A helpful talk for those of us in business, or thinking about it …
A lot of truths here. Success is not about taking the easy path.
I can concur that the primary benefit of being in business is freedom and options. However, if we are not careful, we can be robbed of these as well.
Notes (but watch the talk, it’s only 20m and well worth your time):
Following your heart is a luxury and not a right. Make money, move the needle for clients, and work with great people, and your heart will be fine.
Discipline is far more important than IQ, talent, or education. Luck doesn’t hurt, but displine is king.
Be a little bolder and take more risks. You could likely succeed at a dozen different things. So switch to something else if it doesn’t work.You can only connect the dots backwards (Steve Jobs). And most good things just “happen” if you are doing the right things. (Take advantage of weird opportunities, don’t worry about planning your life specifically)
This starts by saying “yes” a whole lot, but you’ll never thrive unless you start saying “no” to most things.
By being choosier, you develop a very deep expertise, still grounded by a strange, diverse, interesting personal life … funded by a bounded work life. The must successful entrepreneurs are going to have a very narrow, specific thing they do. You can’t be a master of all things, you need to be a specific expert. You personal life should be all over the place, and this informs your expertise so you’re not just this nerd who does not understand what is happening outside in the world.
Growth is neutral. It doesn’t matter. Don’t let someone else decide what your role will be: managing the team or doing the work itself.
Your job as that leader is to make decisions. The occasional bad decision is much less dangerous than no decision.
You decisions will involve healthy tensions that must be managed and not resolved. Healthy tension keeps you on the path.
These decisions will be better if you understand yourself, first. How you react and how your immune system to ideas is constructed.
Most anger is really masking hurt. Be honest with yourself and grow up.
Quit blaming people, clients, competitors, the economy. The enemy is usually within.
Your role, as a leader, is to do the things that the team cannot or will not do for themselves, providing a safety net while they perform.
Good leaders are loved at first, then hated as they make those hard decisions, and then loved again in retrospect when others realize the truth: a hate sandwich. If everyone loves you, you’re not doing your job. What you should care about is what people think of you years later.
What will you do with that money? Buying your time back, and freedom, is better than just things. The primary benefit of running a business is that it gives you options. Running a business is primarily about person freedom and providing freedom to other people.
Clarity (your POV) will come IN the articulation … and no AFTER it. “Write” to figure out what you “think” about something. Whatever business you start, you need to have a POV. I should be able to come to you and ask you some incisive questions, and you should be able to answer those questions very quickly. The best way to get this perspective is to write a lot.

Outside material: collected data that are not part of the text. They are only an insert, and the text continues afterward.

DFT results

crystal  space group  case  functional  remark  result
Au8Ga3Sn2  C2/m, No. 12  Ge_Ga center (8-fold site), 1/6 substitution  DFT-HSE06  -  density of states within about 0.4 eV of the Fermi energy 0.258 states/eV per atom
SnSi5C4Ge2  Pmm2, No. 25  -  DFT-r2SCAN  -  lattice parameter a 3.394 Å; b lattice parameter 3.424 Å; cell parameter along the c axis 14.77 Å
Sc6ReO12  R-3, No. 148  Va_Sc^× center, relative to the pure elements, supercell of 38 atoms  DFT-HSE06  doubtful: two programs disagree under PBEsol  formation energy E_f 11.04 eV
AgCuAl2Se4  I-42m  -  PET-OMat-S (machine-learned potential)  -  ΔE_f -0.60 eV per atom
K2ScTlCl6  R3, No. 146  -  DFT-PBEsol  -  calculated largest energy gap near the Fermi level 3.392 eV; calculated HOMO-LUMO gap 3.392 eV
BaAg2InSe4  I-42m  (100) surface, 10.8 Å film  DFT (LDA)  doubtful: it includes the strain energy of another functional's geometry  surface energy γ 0.48 J m-2
NpGe3  P4/mmm, No. 123  -  LDA+U  -  density of states within about 0.4 eV of the Fermi energy 0.492 states/eV per atom; largest on-site spin moment 3.712 μ_B
SrCu2O3  Cmmm, No. 65  Ru_Cu center, 1/12 substitution  DFT-r2SCAN  doubtful: two programs disagree under PBEsol  substitutional energy 0.05 eV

DFT results

## BaGe4O9 (space group P321), O 1s core level, reference: IrO2, in space group 136
r²SCAN results
binding energy relative to the valence band maximum: 528.66 eV
core-level ΔEb: -1.34 eV
core-level shift in the initial-state approximation: -3.45 eV
core-hole screening contribution to the binding energy shift: 2.11 eV

## Ca₄P₂O (space group I4/mmm)
r²SCAN results
root-mean-square displacement of Ca along one axis at 298 K: 0.108 Å
root-mean-square displacement of P along one axis at 298 K: 0.093 Å
root-mean-square displacement of O along one axis at 298 K: 0.109 Å

## ThCr2Si2-type LaCo₂P₂
r²SCAN results
per cent change in a-axis length for a unit-cell volume change of 1 per cent: 0.22
percent change in lattice parameter c per 1% change in volume: 0.56

## CaB₅O₇F₃ (space group Cmc2₁), p-type conduction
HSE06 with spin–orbit coupling results
thermopower at 300 K for a doping level of 1e+18 cm⁻³: 671 μV K⁻¹
thermopower at 300 K for a doping level of 1e+19 cm⁻³: 473 μV K⁻¹
thermopower at 300 K for a doping level of 1e+20 cm⁻³: 280 μV K⁻¹
thermopower at 300 K for a doping level of 1e+21 cm⁻³: 119 μV K⁻¹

The older you get, the more certain you should be about fewer things. Always be open to new insights. I believe fewer things, but I believe those things much more deeply. Don’t have arguments with people, have discussions where all you care about is surfacing the truth.
Remember that you are two big mistakes away from homelessness. but that’s alright. I want to be courageous about how I run my life. I don’t want to be so cautious that I’m terrified of any big mistake I make.
The most impactful people are “slightly-broken, high-performing” humans.
Who realize that their biggest impact will be on family, friends, and co-workers. Ten years from now, nobody will remember they were a client of yours. But ten years from now, everyone will remember how good of a manager you were. How good of a friend you were.